The Boston Red Sox have been one of the most successful drafting teams over the past decade.
After years of trading away minor-league talent for veterans and favoring the free-agent process, Boston's whole philosophy changed when owner John Henry came in and installed his own brain trust. An emphasis on homegrown players acquired through the draft was instituted. While the Red Sox started off well in that department, they moved away over the intervening years from that philosophy, thanks to the successes at the major-league level, which had to be sustained.
The fried chicken and beer collapse in 2011, followed by the Bobby Valentine debacle of 2012, changed all that, and the team is back to emphasizing homegrown players acquired through the draft.
It's a good move, as an impressive 15 of 35 players drafted in the first two rounds over the past decade have debuted in the major leagues. These players are highlighted in bold in the following list of Boston's draft picks dating back to the year 2004. They comprise the first two rounds of each draft, including the supplemental first-round pick (denoted as "1s") gained as compensation to losing players to free agency. The "Overall" column is the overall number in the draft the player was selected, not the overall inside the specific round. Without further ado:
|2007||2||84||Hunter Morris (did not sign)|
|2011||1s||40||Jackie Bradley Jr.|
The 43 percent success rate in transitioning high-level draft picks to the majors is nothing short of astounding.
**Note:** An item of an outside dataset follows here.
Calculated properties

Task: estimate the ωB97M-V//ωB97X-D3(BJ) result for gas-phase OH⁺ formation via e⁻ + WF₅(OH) → WF₅ + OH⁺ + 2e⁻ (remark: not checked against measurements).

And even better, that figure should go up very shortly. As noted in italics in the table above, eight additional people are poised to make their debut in the major leagues in either 2014 or 2015. These are relatively "safe" picks—things would have to go dramatically wrong for these players to not debut in the majors. That would make Boston's success rate in 10 seasons worth of drafts a whopping 66 percent.
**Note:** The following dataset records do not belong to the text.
{"compound": "Bi3AsO7", "space_group": "#2", "method": "r2SCAN", "avg. Bader vol. (Bi) [Å3]": 19.1, "avg. Bader vol. (As) [Å3]": 6.2, "avg. Bader vol. (O) [Å3]": 13.3}
{"compound": "LiUI4Br2", "space_group": "#12", "method": "r²SCAN+rVV10", "avg. Bader vol. (Li) [Å3]": 3.9, "avg. Bader vol. (U) [Å3]": 19.7, "avg. Bader vol. (I) [Å3]": 49.2, "avg. Bader vol. (Br) [Å3]": 39.5}
{"compound": "Cs2U2O7", "space_group": "#12", "method": "r2SCAN", "avg. Bader vol. (Cs) [Å3]": 35.0, "avg. Bader vol. (U) [Å3]": 15.2, "avg. Bader vol. (O) [Å3]": 16.8}
{"compound": "Rb2LiLuBr6", "space_group": "Fm-3m", "method": "r²SCAN+rVV10", "avg. Bader vol. (Rb) [Å3]": 30.2, "avg. Bader vol. (Li) [Å3]": 3.8, "avg. Bader vol. (Lu) [Å3]": 13.7, "avg. Bader vol. (Br) [Å3]": 39.0}
{"compound": "Y3Ni8In", "space_group": "R3m", "method": "r2SCAN", "avg. Bader vol. (Y) [Å3]": 14.1, "avg. Bader vol. (Ni) [Å3]": 14.4, "avg. Bader vol. (In) [Å3]": 18.2}
{"compound": "K2AgUCl8", "space_group": "P2/m", "method": "r²SCAN+U", "avg. Bader vol. (K) [Å3]": 22.5, "avg. Bader vol. (Ag) [Å3]": 26.6, "avg. Bader vol. (U) [Å3]": 17.4, "avg. Bader vol. (Cl) [Å3]": 35.6}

As Baseball America's Matt Eddy details, 57 percent of all first-, supplemental first- and second-rounders make the major leagues. This study was done through drafts of 2008, allowing for five full seasons in the minor leagues to give the draft's players ample time to make the major leagues. When you consider that 43 percent of Boston's top picks have already made the majors without controlling for this five-year window (which would have had a cut-off of 2009), the Red Sox's success is that much more acute.
(Controlling for this five-year window and cutting off at 2009 would give the Red Sox a 65 percent success rate with 13 major leaguers out of a possible 20, still besting Baseball America's finding of 57 percent across all teams.)
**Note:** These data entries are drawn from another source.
Simulation summary

crystal; symmetry; case; functional; remark; result
dehydrated amorphous SiO2 surface exposing strained silicon atoms and bearing 1.4 free OH groups per square nanometer; -; "surface Si atom (bonded to 3 O, and to F of the adsorbate; 1.5 Å below the adsorbate-free surface's top heavy atom) beside reacted SiF4 (split into F3Si (on O) and F (on Si)), coverage 0.69 per nm²"; HSE06 ΔSCF on r2SCAN+rVV10 geometries; "its lab check passed, but had no case like this; one small patch, and a learned potential made the glass; the surface is metastable, as it has a lower form; other products may be lower"; "Si 2p3/2 binding energy (referenced to the vacuum level of the adsorbate-free surface, calibrated to one measured line) 109.44 eV; Si 2p3/2 core-level shift with respect to the substrate line 0.59 eV"
a-Al2O3 (7.2 OH/nm²); -; full inhibitor layer of trichloro(propyl)silane (bound by Si(nPr)Cl3 + H* → SiC3H7Cl2* + HCl), 1.11 nm² cell, 2.7 molecules per nm²; r2SCAN+rVV10; "one patch of a glass that a learned potential made; the slab has a lower form"; "energy of the highest occupied electronic state of the slab with respect to the vacuum level -6.84 eV; LUMO energy of the slab relative to the vacuum level -2.18 eV"
ordered Hf0.5Zr0.5O2; No. 7; Zr monovacancy, net spin 0 μB at charge -2 and 1 μB at charge -3, in a metastable form at charge -3; DD-r2SCAN; "a lower electronic state was found; one charge is never the lowest (negative U); one vibration describes it poorly; the host also self-traps holes; from an extrapolated curve; such barriers missed their lab check, and real ones can be far lower"; Marcus activation energy for hole capture by the defect in charge state -3 0.15 eV
reduced-density amorphous InGaZnO4 (ρ = 5.53 g cm⁻³); -; "O atom (bonded to 2 In and 1 Zn; 3.04 Å from the defect) (the lower in shift of 2 such) at an O vacancy holding one H (charge +1; as H on metal; the missing O was bonded to 3 In and 1 Zn; nearest metals In at 1.8 Å, In at 2.5 Å, In at 2.8 Å, In at 2.9 Å and Zn at 3.0 Å)"; r2SCAN; "not checked against measurements; a learned potential made the glass; without the cell's charged background, about 0.2 eV higher per unit of positive charge; with the core hole its sign may differ"; "O 1s BE shift (initial state only) vs. mean O BE of the defect-free film -0.22 eV; defect-induced initial-state shift in the O 1s binding energy of the same atom 0.25 eV"
amorphous CaMgSi2O6; -; reaction Si-O + H2O → Si-OH + H-O of one molecule with one Si-O bond, at one 1.59 Å bond picked as typical, with the attacked Si bonded to 4 O, and the leaving O to 1 Si and 2 Ca at angles of 129° and 130° to the bond; r2SCAN+rVV10; "not checked against measurements; a learned potential made the glass; other bonds change too; the search is unsure in glasses with a metal"; reactant complex energy with respect to the isolated molecule and the empty glass -0.94 eV
Hhfac adsorbed on Al-terminated θ-CuAl2(001); -; Hhfac: hexafluoroacetylacetone (enol); rev-vdW-DF2; -; "change in zero-point vibrational energy (ZPVE) upon adsorption -0.06 eV; sum of net atomic Bader charges over the adsorbate -3.23 e; work function shift on adsorption at 1 adsorbate per 1.83 nm² 0.45 eV; harmonic ν_max of the adsorbate 3447 1/cm"
single interstitial Na atom in a-La2Si2O7; -; charge +1, mean over cells; DD-PBE0 on r2SCAN geometries; "not checked against measurements; a learned potential made the glass"; effective migration barrier over 10 Å, measured from the lowest site 1.89 eV
O-doped wurtzite Al0.75Sc0.25N with O on 6.25% of anion sites and charge-compensating vacancies on 2.08% of cation sites; -; (0001) film at +3% biaxial strain, one quasi-random Al35Sc12N45O3 cell; PBEsol; not checked against measurements; "lattice parameter a 3.325 Å; cell parameter c 4.814 Å"
a-Si3N4 with 4.3 NH2/nm² and 4.3 NH/nm²; -; "reaction N-H* + Ru(C6H6)(chd) → N-Ru(C6H6)(chd·H)* (Ru(C6H6)(chd) = (benzene)(1,3-cyclohexadiene)ruthenium) at a full inhibitor layer of acetylacetone (enol) (bound by Hacac + NH2* → C5H7O2* + NH3; 3.4 per nm²), 1.16 nm² cell"; optB88-vdW//r2SCAN+rVV10; "not checked against measurements; from a constrained structure, not a true saddle; its edge-sharing tetrahedra may be unusually reactive; one patch of a glass that a learned potential made; the slab has a lower form"; "transition-state energy relative to the separated reactants 5.28 eV; activation barrier from the adsorbed state 6.04 eV; transition-state energy difference between the inhibited and uninhibited surfaces (inhibited − uninhibited, each at its best site) 4.69 eV"
zinc blende Al0.67Sc0.33N with Mg on 12.5% of the cation sites and compensating vacancies on 4.17% of the N sites; -; stress-free, one quasi-random Al26Sc16Mg6N46 cell; r2SCAN+rVV10; -; "average Bader charge of Al 2.47 e; average Bader charge of Sc 1.86 e; average Bader charge of Mg 1.66 e; average Bader charge of N -2.26 e"
Ni; No. 225; bound vacancy–nitrogen pair, ferromagnetic; RPBE; not checked against measurements; "log₁₀ c_v for 50% N trapping at 100 °C (c_v in vacancies per host atom) -6.1; log₁₀ c_v for 50% N trapping at 400 °C (c_v in vacancies per host atom) -3.7; log₁₀ c_v for 50% N trapping at 800 °C (c_v in vacancies per host atom) -2.6"
H-terminated Ge(110) (one H per surface Ge atom); -; "etch step (*Ge)(*GeH)GeF2 + HF(g) → (*Ge)GeF3 + *GeH2 (HF breaking the Ge-Ge chain bond; once the site has reacted with 1 HF), 1.36 nm² cell"; transition-state theory on r2SCAN+rVV10; this method missed its lab check on barriers; "log₁₀ of the barrier-crossing rate (s⁻¹ per free site) from the gas phase at 25 °C and 1 Torr -15.3; log₁₀ of the barrier-crossing rate (s⁻¹ per free site) from the gas phase at 250 °C and 1 Torr -7.7; log₁₀ of the barrier-crossing rate (s⁻¹ per free site) from the gas phase at 600 °C and 1 Torr -3.5; log10 of the rate constant in s⁻¹ for reaction from the adsorbed state at 25 °C -11.4; log10 of the rate constant in s⁻¹ for reaction from the adsorbed state at 250 °C -1.4; log10 of the rate constant in s⁻¹ for reaction from the adsorbed state at 600 °C 3.9"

The five biggest scores in the past 10 years in Boston's draft are:
Dustin Pedroia: Drafted in the second round, the Red Sox were ahead of the curve in recognizing the second baseman's hand-eye coordination. ESPN's Keith Law, who worked for the Toronto Blue Jays at the time, said that Pedroia was a fourth-rounder in their eyes, while many probably did not even have him as a possible draft pick.
Jacoby Ellsbury: Ellsbury helped lead the Red Sox to two World Series alongside Pedroia, then bolted to become the latest Red Sox-turned-traitor to the Yankees, amassing a $153-million deal from New York. Unlike Pedroia, Ellsbury was a first-rounder and thus was not as large a surprise as Pedroia turned out to be.
Clay Buchholz: 2014's struggles notwithstanding, Buchholz has been a solid major leaguer. He's thrown a no-hitter, won two rings, won 17 games in a season (2010) and was well on his way to a Cy Young Award in 2013 before injuries struck. Buchholz was 12-1 with a 1.74 ERA in 16 starts in 2013, which makes his 7.02 ERA through 10 starts in 2014 that much more shocking to digest.
Jed Lowrie: No longer with the Red Sox, Lowrie has also played for the Astros and A's. He has fashioned himself into a quality hitter who can play second base and shortstop—and third base in a pinch. An impending free agent, Lowrie should get a solid contract this offseason.
Justin Masterson: Masterson was traded to Cleveland in 2009 after impressing Boston out of the bullpen. Boston has long wanted Masterson back and has made overtures to that effect, as Over the Monster relays, but Cleveland has hung onto the right-hander. Boston needed to give up Masterson to acquire catcher Victor Martinez, but Masterson has developed into a strong starting pitcher that could get a payday this offseason as a free agent.
As the Red Sox ready for the 2014 draft, only time will tell just how successful the draft ends up. If the last decade of top draft picks is any indication, Boston will be drafting someone that eventually turns out to be a bona fide major leaguer.